Delete the Middle Node of a Linked List - LeetCodeLeetCode

Solution

I won't cover the trivial solution here. Instead, I will demo the two pointers strategy. This is pretty eye-opening!

So, in short, we have two ptrs, one fast and one slow. The fast moves twice the speed of slow. So, that once fast reaches the end of the linked list, the slow will be at the middle of the linked list. (Bare me with the minus/add 1 issue)

/**
 * Definition for singly-linked list.
 * public class ListNode {
 *     int val;
 *     ListNode next;
 *     ListNode() {}
 *     ListNode(int val) { this.val = val; }
 *     ListNode(int val, ListNode next) { this.val = val; this.next = next; }
 * }
 */
class Solution {
    public ListNode deleteMiddle(ListNode head) {
        if (head.next == null) {
            return null;
        }
        ListNode fast = head;
        ListNode slow = head;
        while (true) {
            fast = fast.next;
            if (fast.next == null) {
                break;
            }
            fast = fast.next;
            if (fast.next == null) {
                break;
            }
            slow = slow.next;
        }
        slow.next = slow.next.next;
        return head;
    }
}

Thursday

Problem

Removing Stars From a String - LeetCodeLeetCode

Solution

Again, the trivial solution, which is to find the first * and then delete its left character, won't be covered because it takes $O(n^2)$ and cannot pass all the test cases. Here, will introduce two more interesting solutions.

1

Bracket matching problem

We build a "stack" using the StringBuilder. Then when we iterate through the expression,

• if we encounter * (means closed bracket), we "pop" the content of the stack (our StringBuilder).

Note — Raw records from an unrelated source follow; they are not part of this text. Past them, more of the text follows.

The (11-20) surface of Cd2Zn2S3Se (R3m) (8.0 Å film) was studied in DFT-LDA, where its E_vac − E_CBM equals 4.10 eV. A sheet of WTe2 (P-6m2) (1 layer) was studied in vdW-DF-cx, where its E_vac − E_CBM equals 3.61 eV. Within HSE12, the (100) surface of orthorhombic SnPtS (Pca2₁, #29) (9.2 Å slab) is found to have an E_vac − E_CBM of 4.30 eV. Within HISS, the (010) surface of orthorhombic MnSbSe₂Br (Pnma, #62) (7.9 Å slab) (remark: not the ground state) is found to have an E_vac − E_CBM of 3.84 eV. An ultrathin sheet of rhombohedral PdPt₃Se₈ (R3̄m, #166) (1-layer-thick film) was studied in optB86b-vdW, where its E_vac − E_CBM equals 4.89 eV. Within HSE12s, the (100) surface of tetragonal AlAgMg₂S₄ (I4̄2m, #121) (8.5 Å slab) is found to have an E_vac − E_CBM of 4.48 eV. Within HISS+SOC, the (010) surface of monoclinic Mg₅CaSe₆ (C2/m, #12) (17.6 Å slab) is found to have an E_vac − E_CBM of 3.61 eV. An ultrathin sheet of monoclinic CaSr₂I₆ (C2/m, #12) (1-layer-thick film) was studied in r2SCAN+D3(BJ), where its E_vac − E_CBM equals 2.56 eV.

We ran ωB97X-D3(BJ) on gaseous V(O)Me3⁺ (doublet, rearranged, cation of: trimethyloxovanadium) and found that its Hirshfeld charge on V is 0.69 e, its Hirshfeld charge on O is -0.22 e, its Hirshfeld atomic spin population of vanadium is 1.05 and its Hirshfeld atomic spin population of oxygen is -0.10.
We ran ωB97X-D3(BJ) on gaseous V(SH)3⁻ (quartet, anion of: tris(sulfanyl)vanadium) and found that its Hirshfeld charge on V is 0.10 e, its q_Hirshfeld per SH ligand is -0.37 e, its Hirshfeld atomic spin population of vanadium is 2.83 and its Hirshfeld spin population on each sulfanyl ligand is 0.06.
When gaseous VO(OH)2⁻ (triplet, anion of: dihydroxooxovanadium) is calculated with ωB97X-D3(BJ), the Hirshfeld charge on V is 0.25 e, the Hirshfeld charge of the lone O atom attached to the central V atom is -0.54 e, the sum of the O and H Hirshfeld charges in each hydroxo ligand is -0.36 e, the Hirshfeld atomic spin population of vanadium is 1.98, the spin population (Hirshfeld) of the terminal oxygen attached to the central vanadium is -0.07 and the net Hirshfeld spin on each coordinated OH group is 0.05.
When gaseous V(CF3)Cl3⁺ (singlet, cation of: trichloro(trifluoromethyl)vanadium) is calculated with ωB97X-D3(BJ), the Hirshfeld charge on V is 0.43 e, the net Hirshfeld charge on the CF3 ligand is 0.17 e and the Hirshfeld charge on each Cl atom is 0.13 e.
We ran ωB97X-D3(BJ) on gaseous V(vinyl)Cl3⁻ (triplet, anion of: trichloro(vinyl)vanadium) and found that its Hirshfeld charge on V is 0.25 e, its q_Hirshfeld(vinyl) is -0.29 e, its Hirshfeld charge on each Cl atom is -0.31 e, its Hirshfeld atomic spin population of vanadium is 1.84, its net spin population on the vinyl moiety from Hirshfeld partitioning is 0.02 and its Hirshfeld spin population per Cl atom is 0.05.
When gaseous VCl3I (name: trichloroiodovanadium) is calculated with ωB97X-D3(BJ), the Hirshfeld charge on V is 0.28 e, the Hirshfeld charge on each Cl atom is -0.09 e, the Hirshfeld charge on I is -0.01 e, the Hirshfeld atomic spin population of vanadium is 0.96, the Hirshfeld spin population per Cl atom is 0.02 and the Hirshfeld atomic spin population of iodine is -0.01.
When gaseous VCl (name: vanadium monochloride) is calculated with ωB97X-D3(BJ), the Hirshfeld charge on V is 0.33 e, the Hirshfeld charge on Cl is -0.33 e, the Hirshfeld atomic spin population of vanadium is 3.91 and the Hirshfeld atomic spin population of chlorine is 0.09.
We ran ωB97X-D3(BJ) on gaseous VCp2⁺ (triplet, cation of: bis(cyclopentadienyl)vanadium) and found that its Hirshfeld charge on V is 0.40 e, its Hirshfeld charge of each Cp ring is 0.30 e, its Hirshfeld atomic spin population of vanadium is 1.90 and its Hirshfeld spin population on each cyclopentadienyl ligand is 0.05.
monoclinic Y3InSe5 (P2/m, monoclinic) by r2SCAN+rVV10 -> volume per atom 28 Å3/atom
Na2Co5O10 (P1) by r2SCAN+U+rVV10 -> volume per atom 11 Å3/atom
monoclinic K4PtO5 (C2, monoclinic) by r²SCAN -> volume per atom 17 Å3/atom
rhombohedral Ti4Au4C3 (R-3m, rhombohedral) by r²SCAN -> volume per atom 14 Å3/atom
orthorhombic InAl2P3 (Cmc21, orthorhombic) by r²SCAN -> volume per atom 22 Å3/atom
NbPd3Te (Pmmm) by r²SCAN -> volume per atom 20 Å3/atom
orthorhombic Li2Ca4SiTe3 (Pmmn, orthorhombic) by r²SCAN -> volume per atom 27 Å3/atom
monoclinic Li8TlBi2GaO12 (P2, monoclinic) by r²SCAN -> volume per atom 10 Å3/atom
tetragonal Li4ZnGa2SnO8 (P43212, tetragonal) by r2SCAN+rVV10 -> volume per atom 9 Å3/atom
tetragonal CdAu2O4 (I41/a, tetragonal) by r2SCAN+rVV10 -> volume per atom 13 Å3/atom
triclinic ordered Tl4Al2SiTe1.5Se5.5 (P1, triclinic) by r2SCAN+rVV10 -> volume per atom 30 Å3/atom
monoclinic hafnium pyroarsenate (C2, monoclinic) by r²SCAN -> volume per atom 14 Å3/atom
trigonal Mg5InSb4 (P-3m1, trigonal) by MS2 -> volume per atom 27 Å3/atom
trigonal Cs2BeSiH6 (P3m1, trigonal) by r²SCAN -> volume per atom 21 Å3/atom
monoclinic Lu6Y4Te15 (C2/m, monoclinic) by r2SCAN+D4 -> volume per atom 34 Å3/atom
rhombohedral Mg15ZrTi16O48 (R3, rhombohedral) by r²SCAN -> volume per atom 10 Å3/atom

crystal & symmetry & system & theory & remark & V/N [A^3/atom] & observed \\
\hline
GaScN2 & Pmc21 & - & SevenNet-l3i5 (machine-learned potential) & - & 13.2 & - \\
CoMoB & Pnma & +0.5% (010) biaxial strain & PBE & - & 10.3 & unstrained CoMoB (Pnma): volume 10.26 Å³/atom (diffraction) \\
ordered ZnS$_{0.75}$Te$_{0.25}$ & Cm & at 6 GPa & PBE+D3(BJ) & - & 20.0 & - \\
NbTaO$_{5}$ & Pm & - & PBE & - & 14.0 & - \\
MoNb & Cmmm & +1.5% (100) biaxial strain & r2SCAN & - & 17.0 & - \\
MgZnO2 & Pmc21 & - & PET-OMat-S (machine-learned potential) & - & 12.3 & - \\
ordered Sn$_{1.5}$Ge$_{0.5}$C & P3m1 & - & PBEsol & - & 19.5 & - \\
γ-iron orthosilicate & Fd-3m & - & PET-OMat-S (machine-learned potential) & - & 10.3 & volume 9.98 Å³/atom (293 K, diffraction) \\
ordered ZnSe$_{0.75}$Te$_{0.25}$ & Cm & uniaxial [010] strain of +3% & PBE & - & 25.3 & - \\
MoW$_{2}$S$_{9}$ & P-3m1 & - & PBEsol & - & 24.9 & - \\
Ta$_{2}$SnMgO$_{8}$ & Amm2 & - & AM05 & - & 13.8 & - \\
ordered Ta$_{0.5}$Nb$_{1.5}$AsN & Pmm2 & - & PBEsol & - & 13.9 & - \\
Al$_{3}$MnN & P4/mmm & - & SevenNet-l3i5 (machine-learned potential) & doubtful: it relaxed to a cell whose proportions differ from the given one's by over 8% & 12.5 & - \\
ordered Hf$_{0.75}$Zr$_{0.25}$O$_{2}$ & P-42m & uniaxial [001] strain of +2% & PET-MAD-S 1.6 (machine-learned potential) & - & 11.3 & - \\
ordered Ge$_{0.75}$Sn$_{0.25}$ & P3m1 & - & LDA & - & 24.5 & - \\
ZrY$_{2}$O$_{5}$ & C2/c & +1.5% (001) biaxial strain & MACE-MPA-0+D3(BJ) (machine-learned potential) & - & 14.7 & - \\
ordered SnS$_{0.6}$Se$_{0.4}$ & Imm2 & - & MACE-MPA-0 (machine-learned potential) & - & 27.5 & - \\
rutile germania & P4$_{2}$/mnm & -1% (100) biaxial strain & MACE-MPA-0 (machine-learned potential) & - & 9.6 & unstrained GeO2 (P42/mnm): volume 9.21 Å³/atom (diffraction) \\
PtPdTe$_{2}$ & Pmmm & - & PBEsol & - & 26.7 & - \\
Ga4N3F3 & C2 & - & PET-MAD-S 1.6 (machine-learned potential) & - & 10.7 & - \\
NaAuClI & Pmm2 & - & SevenNet-0+D3(BJ) (machine-learned potential) & doubtful: it relaxed to a cell whose proportions differ from the given one's by over 8% & 25.6 & - \\
AsTe & Fm-3m & +1% (111) biaxial strain & PBE & - & 26.3 & - \\
MgCu2-type Zn$_{2}$Zr & - & - & r2SCAN & - & 16.5 & volume 16.86 Å³/atom (diffraction) \\
Sn$_{3}$WO$_{8}$ & Pmmm & -0.5% (100) biaxial strain & PET-OMAD-S (machine-learned potential) & - & 12.0 & - \\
Computed values

the Nb-Mn-Co-Ga compound Nb3Mn5Co3Ga (space group P3m1, #156) was studied in HSE06, where its mean density of states in a window of roughly ±0.4 eV centred on E_F equals 0.665 states/eV per atom.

Calculated properties

According to HSE03, the (100) surface plane of IrCs2FCl5 [I4mm] (10.7 Å film) has a maximum atom-resolved spin moment of 0.587 μB. At the r2SCAN level, Mo replacing Ag (MoAg) in 2H delafossite silver aluminate (1 in 8) (remark: doubtful: two programs disagree under PBEsol) shows a maximum atom-resolved spin moment of 2.531 μB. At the mBEEF level, BiIn2IrO8 [Cmmm] (remark: not the ground state) shows a maximum atom-resolved spin moment of 1.099 μB. At the AM05 level, AlFeLa2O6 [C2/m] shows a maximum atom-resolved spin moment of 3.890 μB. According to HSE06, Cr3TaS8 [R-3m] has a maximum atom-resolved spin moment of 2.884 μB. According to BEEF-vdW, Mg6Cd15SbTe20 [Cm] (remark: doubtful: the moment doesn't fit the electron count, so bands are partly filled on this k-mesh) has a maximum atom-resolved spin moment of 0.083 μB. According to r2SCAN, Na2MnNiO4 [P2/m] has a maximum atom-resolved spin moment of 2.880 μB. At the PBEsol level, the (100) surface plane of AlMn2Si [I4/mmm] (3.7 Å film) shows a maximum atom-resolved spin moment of 2.587 μB.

DFT results

## diffusion of the Rh vacancy along the Σ3 (112)[1-10] symmetric tilt grain boundary in CsCl-type RhAl
RPBE results
remark: not checked against measurements
defect segregation energy, E_seg, from the RhAl bulk to the boundary (negative for attraction): -0.12 eV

First-principles data

formula & space group & theory & result & experiment \\
\hline
lithium borocarbide & P6$_{3}$/mmc, no. 194 & hybrid DFT (HSE06) & electronic dielectric constant 9.33; refr. index 3.06; birefringence 0.530; sub-bandgap reflectance 0.257; electronic part of the polarisability (α$_{el}$) 4.00 Å³ per formula unit & - \\
Ba2BiTaO6 & C2/m & DFT (r2SCAN) & electronic dielectric constant 5.14; vibrational part of the static dielectric constant 102; refr. index 2.27; birefringence 0.017; sub-bandgap reflectance 0.150; electronic part of the polarisability (α$_{el}$) 21.8 Å³ per formula unit & - \\
TbCuS$_{2}$ & P2$_{1}$/c, no. 14 & hybrid DFT (HSE06) & electronic dielectric constant 7.58; refr. index 2.75; birefringence 0.092; sub-bandgap reflectance 0.218; electronic part of the polarisability (α$_{el}$) 12.2 Å³ per formula unit & - \\
K$_{3}$Sn(HF$_{2}$)F$_{6}$ & C2/c, no. 15 & hybrid DFT (HSE06) & electronic dielectric constant 1.87; refr. index 1.37; birefringence 0.018; sub-bandgap reflectance 0.024; electronic part of the polarisability (α$_{el}$) 11.2 Å³ per formula unit & - \\
La$_{2}$SnO$_{5}$ & Pbam, no. 55 & DFT (r2SCAN) & electronic dielectric constant 4.76; vibrational part of the static dielectric constant 16.6; refr. index 2.18; birefringence 0.125; sub-bandgap reflectance 0.138; electronic part of the polarisability (α$_{el}$) 14.5 Å³ per formula unit & - \\
Na$_{4}$B$_{2}$O$_{5}$ & C2/c, no. 15 & hybrid DFT (HSE06) & electronic dielectric constant 2.30; refr. index 1.52; birefringence 0.053; sub-bandgap reflectance 0.042; electronic part of the polarisability (α$_{el}$) 8.88 Å³ per formula unit & - \\
InB$_{3}$O$_{6}$ & C2, no. 5 & hybrid DFT (HSE06) & electronic dielectric constant 2.58; refr. index 1.61; birefringence 0.104; sub-bandgap reflectance 0.054; electronic part of the polarisability (α$_{el}$) 9.87 Å³ per formula unit & - \\
CdSO4·H2O & P21/c & DFT (r2SCAN) & electronic dielectric constant 2.68; vibrational part of the static dielectric constant 4.34; refr. index 1.64; birefringence 0.062; sub-bandgap reflectance 0.058; electronic part of the polarisability (α$_{el}$) 8.39 Å³ per formula unit & refractive index 1.624 (powder, at 589 nm, middle principal value, grain immersion in white light) \\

{"compound": "B6 Eu3 Rh8", "space_group": "Fmmm, #69", "method": "DFT-r2SCAN", "K_0 [GPa]": 184}
{"compound": "In1 Ir1 Sn1", "space_group": "F-43m, #216", "method": "DFT-r2SCAN", "K_0 [GPa]": 127}
{"compound": "Ag1 F5 Li4", "space_group": "C2/m, #12", "method": "DFT-r2SCAN", "K_0 [GPa]": 58}
{"compound": "Tl2(BH4)Br", "space_group": "R3m", "method": "r2SCAN+rVV10", "K_0 [GPa]": 21}
{"compound": "Be3 Dy1 Pt2", "space_group": "P6/mmm, #191", "method": "DFT-r2SCAN", "K_0 [GPa]": 152}
{"compound": "NaZr2TiN4", "space_group": "Cmmm", "method": "DFT-r2SCAN", "K_0 [GPa]": 224}
{"compound": "Ac1 B1 O3", "space_group": "P2_1/m, #11", "method": "DFT-r2SCAN", "K_0 [GPa]": 101}
{"compound": "N4 Na1 Ti3", "space_group": "Cmmm, #65", "method": "DFT-r2SCAN", "K_0 [GPa]": 236}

| Compound | Space group | Theory | Remark | Electron effective mass [mₑ] |
|---|---|---|---|---|
| CuAuC$_{8}$N$_{6}$ | Cm | rVV10 | doubtful: it relaxed to a cell whose proportions differ from the given one's by over 8% | 7.70 |
| LiVOsSn | F$\bar{4}$3m | HSE06 | - | 0.64 |
| Cs$_{2}$KOI | P4/mmm | r2SCAN | - | 0.40 |
| Li$_{3}$BiS$_{4}$ | I$\bar{4}$2m | mBEEF | - | 0.89 |
| YGeNO$_{2}$ | Imma | PBEsol | - | 0.74 |
| Ba6ZrTe3Se5 | Fmm2 | SG4 | - | 0.57 |
| K$_{2}$PtS$_{2}$ | Immm | PBEsol | - | 0.61 |
| InGaS$_{2}$Te | Cc | LDA | - | 0.21 |
| GaAl$_{2}$BN$_{4}$ | P3m1 | r2SCAN | - | 0.31 |
| Pb2TiSe2S2 | Fmm2 | PBEsol | - | 0.26 |
| AlVO$_{4}$ | F$\bar{4}$3m | HSE06 | - | 3.02 |
| Hf$_{2}$N$_{2}$S | I4/mmm | AM05 | doubtful | 0.30 |
| BaPtSO$_{6}$ | P312 | AM05 | - | 2.11 |
| Al$_{4}$GeSb$_{2}$Te | I$\bar{4}$2m | PBEsol | - | 0.19 |
| BaMg$_{2}$H$_{6}$ | P4/mmm | r2SCAN | - | 0.40 |
| LuInNb$_{2}$O$_{8}$ | Cm | PBEsol | - | 1.43 |
| Ba$_{2}$SrSO$_{6}$ | Fm$\bar{3}$m | TASK | - | 0.68 |
| Mg$_{2}$Pb$_{2}$SeTe$_{3}$ | P$\bar{4}$m2 | HLE16 | - | 1.25 |
| Ca3PBr3 | Pm-3m | r2SCAN | - | 0.42 |
| Pb$_{2}$LaNbO$_{6}$ | I4/m | HLE16 | doubtful | 4.87 |
| Si$_{7}$C$_{5}$ | P31m | PBEsol | - | 0.35 |
| Zn$_{7}$S$_{4}$TeSe$_{2}$ | Cm | optB88-vdW | - | 0.12 |
| In2AlSbAs2 | Cm | HSE06 | - | 0.05 |
| SrPbMo$_{2}$O$_{8}$ | I$\bar{4}$ | PBEsol | - | 1.67 |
Simulation summary

MACE-MPA-0 (machine-learned potential) predicts that La₉Co₂NiBi₃ (P3̄m1) has a volume of 30 Å³ per atom.
PET-OMat-S (machine-learned potential) gives Ca₂RhAl₃ (P6₃/mmc) a volume of 20 Å³ per atom.
PBEsol predicts that Cd₃HgSSe₃ (Amm2) has a volume of 27 Å³ per atom.
PBEsol gives AuAsTe (C2/m) a volume of 24 Å³ per atom.
PBEsol predicts that Ta₃Te₄ (P6₃/m) has a volume of 25 Å³ per atom.
PBEsol gives L21 MnFe₂Ge a volume of 11 Å³ per atom.
PBEsol gives Zn5S3Se2 (Imm2) a volume of 20 Å³ per atom.
r²SCAN+rVV10 gives Hf2Ni3 (Cmce) a volume of 15 Å³ per atom.
MACE-MPA-0 (machine-learned potential) gives Hf₃Nb₃SnSi (R3̄) a volume of 19 Å³ per atom.
OFR2 gives Nb₆FeRu (Pm3̄) a volume of 16 Å³ per atom.
r²SCAN+D3(BJ)-ATM gives Sc₃Ir₂Zn (P4/mmm) a volume of 17 Å³ per atom.
MACE-MPA-0 (machine-learned potential) gives BaSrZrMnO₆ (F4̄3m) (remark: not the ground state) a volume of 13 Å³ per atom.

Computed values

Compound; System; Functional; Workfunction [eV]
IrGeSe; (001) film, about 14 Å thick (on the ordered crystal's own axes), with Te for the outermost Se; rev-vdW-DF2; 4.78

formula  space group  system  method  remark  result  experiment
RhCu7  P4/mmm, no. 123  -  r2SCAN  -  mass density 9.643 g cm⁻³; nearest-neighbor distance averaged over all atoms 2.529 Å; unit-cell parameter a 3.621 Å; c-axis length 7.194 Å; average nearest-neighbor distance at the 12-coordinate Rh site 2.577 Å  -
ZrNi6Al  P4/mmm, no. 123  under biaxial strain of -3% in the (110) plane  MACE-MPA-0 (machine-learned potential)  -  cell volume per atom 11.9 Å³ per atom  -
NbMo2Si6  C222  -1% biaxial strain in the (001) plane  SevenNet-0 (machine-learned potential)  -  cell volume per atom 13.9 Å³ per atom  -
ferroelectric LiNbO3  R3c  -  MN12-SX  -  theoretical lowest direct bandgap 5.429 eV  smallest direct gap = 4.3 eV (single crystal, 298 K, direct transition)
Ba2CuAgGe6  Amm2, no. 38  -  PBEsol  -  B0 67 GPa  -
Ba2PdO4  Cmmm  -  LDA  doubtful: it includes the strain energy of another functional's geometry  ΔEf -1.90 eV atom⁻¹  -
chalcopyrite ZnSnSb2  -  -  r2SCAN  -  maximum zone-centre phonon frequency ω_max of the modelled cell 199.6 cm^-1  -
MnNiSe2  P-4m2, no. 115  -  rVV10  -  mass density 5.924 g cm⁻³; nearest-neighbor distance averaged over all atoms 2.363 Å; unit-cell parameter a 3.698 Å; c-axis length 5.568 Å; average nearest-neighbor distance at the 8-coordinate Ni site 2.489 Å  -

• else, we "push" the char from the expression (open bracket) into the stack

Lastly, we just convert our stack (StringBuilder) to a String.

class Solution {
    public String removeStars(String s) {
        // Bracket matching problem thinking
        char[] ca = s.toCharArray();
        StringBuilder res = new StringBuilder();
        for (char c : ca) {
            if (c == '*') res.deleteCharAt(res.length() - 1);
            else res.append(c);
        }
        return res.toString();
    }
}

2

Pointer moving Thinking

Using the similar idea in solution 1 above, but a little bit different implementation. We can define a ptr to record the position we are writing char from our expression to. So, if we encounter *, we just move our ptr back by 1 and write nothing, and during the next writing, we may overwrite its left character with the new character. This is genius!

class Solution {
    public String removeStars(String s) {
        // ptr moving thinking
        char[] ca = s.toCharArray();
        int ptr = 0;
        for (char c : ca) {
            if (c == '*') ptr--;
            else ca[ptr++] = c;
        }
        StringBuilder res = new StringBuilder();
        for (int i = 0; i < ptr; i++) {
            res.append(ca[i]);
        }
        return res.toString();
    }
}